I have pressed that button, and the light somewhere in its plastic cavity is glowing. A similar light glowing under another plastic button assures me that the elevator is coming to me. I am assured this because it has an arrow on it pointing to where my feet are on the floor. I am trusting that the people who designed this elevator (or the button) and I are using the same co-ordinate system.
It is here. It opens and there are people in it. I hesitate, wondering if my face and involuntary step forward have betrayed my intentions. Should I stay put and feign a sudden interest in the poster affixed to the wall next to me? Should I make like I forgot something in my room and rush off? Will I be able to squeeze myself into the last remaining spot in that crammed-full-as-if-we-were-sardines elevator? The door is closing, I have to act. One clumsy hand extends, stops the door mid closure. I am in.
Silence. You man next to me with the earphones, what are you thinking? You obvious freshman behind me, wipe that smirk off your face. I am a good person, really I am. I want to be a doctor someday....please tell me the seat of my pants isn't wet. Tell me that strong body odour is not coming from me, tell me something, anything, please.
The doors are open. Sweet, sweet release...

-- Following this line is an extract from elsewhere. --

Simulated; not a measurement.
{"formula": "Mg5CuGa4", "space_group": "P4/mmm", "property": "orbital make-up of the electronic states", "method": {"name": "r²SCAN, with Löwdin's projections of the states", "program": "our DFT code", "known_error": "In our tests on 61 crystals, our DFT code and VASP agreed within 0.05 eV on a centre and 1 point on a share nine times in ten, but another choice of orbitals often changes a share by 10 to 60% of itself, and typically moves a centre by 0.1 eV, or by 0.3 for an early metal's d and 0.7 for a metal's p."}, "notes": ["Our DFT code projects the states on free atoms' orbitals, made orthogonal by Löwdin's method, and our own script averages over energy, so counts and shares are approximate.", "A shell's centre is the mean energy of the middle 80% of its filled states, over all its element's atoms, and its marks are the means around their 10% and 90% points. Its count includes its share of the bonds, so a formally empty shell has one too.", "Energies are from the Fermi level, and states are counted down to −12 eV, or −17 for Ga 4s and Ga 4p. A shell may have gaps between its marks, so its centre is a mean and needn't be a level. Weight in a distant band can pull a mark far out, and the centre too.", "Densities of states are of both spins, and are converged to about 5%, except beside narrow peaks and in dips. Those at the Fermi level are averaged over about 0.1 eV, so beside a steep edge they take in its tail.", "The rest of the states lies in shells that aren't named, such as most elements' outer s, or in no orbital, as between the atoms. Most metals' empty p shells aren't projected on, so their neighbours' counts and shares take in part of that weight."], "caution": "The crystal's structure or ground state is in some doubt; see the notes after the results.", "structure": {"cell": {"a": 3.134, "c": 18.204}, "sites": [["Mg", "1a", 0, 0, 0], ["Mg", "2g", 0, 0, 0.2099], ["Mg", "2g", 0, 0, 0.4149], ["Cu", "1d", 0.5, 0.5, 0.5], ["Ga", "2h", 0.5, 0.5, 0.105], ["Ga", "2h", 0.5, 0.5, 0.3129]], "relaxed_in": "r²SCAN", "starting_structure": "a calculated one from the Alexandria database"}, "values": {"filled_shells": {"Cu 3d": {"electrons_per_atom": 9.8, "centre_eV": -3.3, "lower_mark_eV": -3.9, "upper_mark_eV": -2.7}, "Ga 4s": {"electrons_per_atom": 1.5, "centre_eV": -6.01, "lower_mark_eV": -9.0, "upper_mark_eV": -1.6}, "Ga 4p": {"electrons_per_atom": 2.8, "centre_eV": -3.06, "lower_mark_eV": -7.1, "upper_mark_eV": -0.6}}, "states_at_the_fermi_level_per_eV_per_atom": 0.33, "mean_states_per_eV_per_atom_in_ranges_from_the_fermi_level": {"−1.5 to 0 eV": 0.33, "−0.3 to 0 eV": 0.32, "0 to 0.3 eV": 0.33, "0 to 1.5 eV": 0.33}, "shares_at_the_fermi_level_percent": {"Ga 4p": 53, "Ga 4s": 12, "Cu 3d": 2, "the rest": 34}, "states_at_the_fermi_level_per_eV_per_atom_of_its_element": {"Cu 3d": 0.061, "Ga 4s": 0.096, "Ga 4p": 0.44}}, "ground_state": {"method": "r²SCAN", "program": "our DFT code", "energy_above_hull_meV_per_atom": 75, "magnetic_order": "none"}, "notes_on_the_results": {"notes": ["Within 1.5 eV of the Fermi level the density of states, per eV and atom and averaged over about 0.1 eV, is highest (0.37) at the upper end of that range. Within 1.5 eV of the Fermi level it is lowest (0.30) at −0.55 eV.", "The remaining notes are on the crystal's structure and ground state.", "The crystal's relaxation moved far from the starting structure."]}, "run_times": {"this_property": ["Our DFT code, r²SCAN single point with density of states (10 atoms, 363 k-points, 1,764-point k-mesh for the density of states): 9 s on 16 vCPUs (AMD EPYC)."]}}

Friday, September 10, 2004

Har de har har har

I have the lack of sleep bug. I am able to sleep only when it is inconvenient for me - say during class, or in a meeting. When it is convenient - like now, sleep eludes me. It stands outside of my window just out of reach and mocks me. It says to me, I will be back when you least need me, like during chemistry tomorrow. I will come visit when you are working...
So what do I do? I read Terry Pratchett, that's what. Right now, I'm reading soul music. Well, not right now at this exact moment, obviously, I'm typing. But you know what I mean. It's a good book, Death decides he needs to think and goes on vacation.
Outside and far away, the world is turning and me being one of the cogs (har de har har har) that keep it working, I realise that everything, after all, is not lost.
So, friends, when it's time to sleep, think about deadrocketcow out in the land of wide awake, and get up an hour early. Maybe sleep will come in through the window and lend me that hour.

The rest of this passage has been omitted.